Many expected Menezes to be fired after the Olympics, especially as it followed defeats for the senior team against Mexico and Argentina. Brazil's Fifa ranking has plummeted to 14th, their lowest since the ratings began. Adding to the sense that he is scrabbling around for solutions, Menezes has called up 65 players in the last year. Ronaldo himself said, in London this week, with tongue only half in cheek: "It is easier to organise a World Cup than to win one. I may have to make a comeback."

So far Menezes has survived, but the fresh availability of Luiz Felipe Scolari, recently fired by Palmeiras, has added to the sense of vulnerability though Menezes insisted: "I don't feel more or less pressured."

While many in Brazil are calling for Scolari, who led them to their 2002 title after taking over a struggling team, neutrals may wish Menezes holds on. For while Scolari, like Dunga in 2010, developed a team at odds with Brazil's heritage, Menezes has sought to revive it. Instead of deploying two defensive midfield spoilers and relying on a counter-attacking style Menezes, in his own words, wants Brazil to "return to our traditions of a strong passing game with individual skills". That means Oscar in midfield instead of Gilberto Silva.

Only one of the XI which started Brazil's 2010 quarter-final defeat to the Netherlands played in Malmo on Thursday. That was Kaka, who was making his first appearance since that 2-1 loss in Port Elizabeth. The revitalised Real Madrid midfielder scored and Menezes will hope he maintains his form to 2014 for a youthful Brazil team will need the experience of players such as him, Thiago Silva and Dani Alves.

There will be nearly 200 million people following their every kick in the finals. "We cannot underestimate the added pressure of playing at home," said Menezes.

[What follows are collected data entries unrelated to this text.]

First-principles data

At the r²SCAN level, orthorhombic NiInSn2 [Cmce, orthorhombic] shows a density of 8.14 g/cm³, an energy above competing phases of 84 meV/atom, a cohesive energy of 3.43 eV/atom and a states at Fermi level of 0.38 per eV per atom. According to r²SCAN, rhombohedral Co9Sn4Ge7 [R-3m, rhombohedral] has a density of 7.68 g/cm³, a cohesive energy of 4.10 eV/atom and a states at Fermi level of 0.44 per eV per atom. At the r²SCAN+U level, triclinic Cs8TaMo3O16 [P-1, triclinic] shows a density of 4.50 g/cm³ and an energy above competing phases of 62 meV/atom. According to r²SCAN+rVV10, Sn16HTe16 [I4mm] (no spin) has a density of 6.37 g/cm³, a cohesive energy of 3.20 eV/atom and a states at Fermi level of 0.049 per eV per atom. At the r²SCAN level, monoclinic CuP15 [P2_1/c, monoclinic] (no spin) shows a density of 2.34 g/cm³ and a cohesive energy of 3.47 eV/atom. According to r²SCAN+rVV10, hexagonal ThMn2 [P6/mmm, hexagonal] has a density of 8.72 g/cm³, a cohesive energy of 4.29 eV/atom and a states at Fermi level of 0.944 per eV per atom. At the r²SCAN level, orthorhombic KLiBa2B12Se2 [C222_1, orthorhombic] shows a density of 3.98 g/cm³ and a cohesive energy of 5.43 eV/atom. According to r²SCAN, trigonal Zr30In4BCBi18 [P31m, trigonal] has a density of 9.50 g/cm³, a cohesive energy of 4.85 eV/atom and a states at Fermi level of 0.44 per eV per atom. According to r²SCAN+rVV10, cubic La3Au3Sb4 [I-43d, cubic] has a density of 9.47 g/cm³, an energy above competing phases of -71 meV/atom and a cohesive energy of 4.58 eV/atom. Experimentally, Ni (fcc, Fm-3m) has a density of 8.8 g/cm³ (293 K). At the OFR2 level, hexagonal close-packed nickel shows a density of 9.35 g/cm³ and a states at Fermi level of 2.03 per eV per atom. At the PBEsol level, MgZr6N8 [Fm-3m] shows a density of 6.28 g/cm³, an energy above competing phases of 71 meV/atom and a states at Fermi level of 0.14 per eV per atom. At the r²SCAN+rVV10 level, trigonal In19P15Te6 [P31m, trigonal] shows a density of 5.10 g/cm³, a cohesive energy of 3.29 eV/atom and a states at Fermi level of 0.083 per eV per atom.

Calculated properties

InGaTe<sub>2</sub> (No. 123) | LDA | formation energy: -0.24 eV per atom
CuAu-ordered AgInSe<sub>2</sub> | SevenNet-l3i5 (machine-learned potential) | shear modulus (Hill average): 13.18 GPa | Young's modulus (Hill average): 35.97 GPa | elastic constant C11: 69.40 GPa | elastic constant C12: 26.80 GPa | elastic constant C13: 37.93 GPa | elastic constant C33: 55.20 GPa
Simulation summary

| Crystal | Space group | System | Method | Result |
|---|---|---|---|---|
| As4S3Se3 | Cm | - | DFT (LDA) | average electron effective mass 0.16 m_0 |
| trigonal In2AlSb3 | No. 156 | (11-20) facet, 6.8 Å film | HSE06@PBE | E_vac − E_VBM 4.97 eV |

Simulation summary

With DFT (LDA), we obtain for hexagonal AlB7Sb8 (P-6m2) (remark: doubtful: it includes the strain energy of another functional's geometry) a heat of formation of 0.9 eV/atom.

Calculations on B1 InN with rev-vdW-DF2 yield a Debye temperature (elastic) of 482.8 K. As measured, InN (wurtzite, P63mc) has a Debye temperature of 660 K (calorimetric, calorimetry).

With BLYP, we obtain for WC-type MoN (P-6m2) a DOS near EF (about ±0.2 eV) of 0.615 states/eV per atom and an avg. Fermi velocity vF of 5.616 10⁵ m/s.

With DFT-r2SCAN, we obtain for MnTe (P63/mmc) (+1% biaxial strain in the (0001) plane) a net spin moment of 0.0 μ_B/atom.

With DFT-PBEsol, we obtain for monoclinic Pd3Pt2RuSi3 (Pm) (-1.5% uniaxial deformation along [100]) a cell volume per atom of 14 Å3/atom.

Calculations on trigonal ordered HfS0.5Se1.5 (P3m1) with MACE-MPA-0+D3(BJ) (machine-learned potential) yield a single-crystal elastic constant C44 of 10.67 GPa.

With PET-OMat-S (machine-learned potential), we obtain for orthorhombic N2VW (Pmma) (remark: without LO-TO splitting) an ω_max(Γ) of 632 cm-1.

With DFT-PBE, we obtain for LuCoMnO4 (R3m) a heat of formation of -2.1 eV/atom.

Calculations on thorianite (O2Th) ((001)-plane biaxial strain: +2%) with DFT (LDA) yield a calculated bandgap of 4.2 eV. In experiments on unstrained O2Th (fluorite (cubic), Fm-3m), the band gap is 5.4 eV (single crystal, spectroscopic ellipsometry).

With revPBE, we obtain for monoclinic Au2LiPt (P2/m) a DOS near EF (about ±0.4 eV) of 0.365 states/eV per atom.

With DFT-PBEsol, we obtain for NbWO4 (Cmmm) a lattice parameter a of 6.982 Å, a lattice parameter b of 7.042 Å, a c of 2.766 Å, a crystal density of 8.322 g/cc and a mean nearest-neighbour distance of 1.992 Å.

With DFT (LDA), we obtain for MnCo2Au (Pmm2) (remark: doubtful: it includes the strain energy of another functional's geometry) a heat of formation of 0.3 eV/atom.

Anyone who doubts this need only study the fate of the man who was beaten by Gagghia at his near post on 16 July 1950, Moacyr Barbosa. He was voted the goalkeeper of the tournament but only played for Brazil once more and died, destitute, in 2000. Seven years prior he had been turned away from a Brazil training camp in case he brought bad luck. Barbosa, one of the three black players in the team, all of whom were made scapegoats to varying degrees, said, "In Brazil the most you can get for a crime is 30 years. For 43 years I have been paying for a crime I did not commit." He added the saddest day of his life came in 1970 when a woman pointed him out to her son and said: "Look at him. He is the man who made all Brazil cry."

In 1950, the pressure before kick-off was so great Uruguay's Julio Perez wet himself during the anthems. Sixty-four years of hurt later will Brazil's young men, who have grown up on these tales of woe, be good enough, and strong enough, to cope with the burden of erasing them?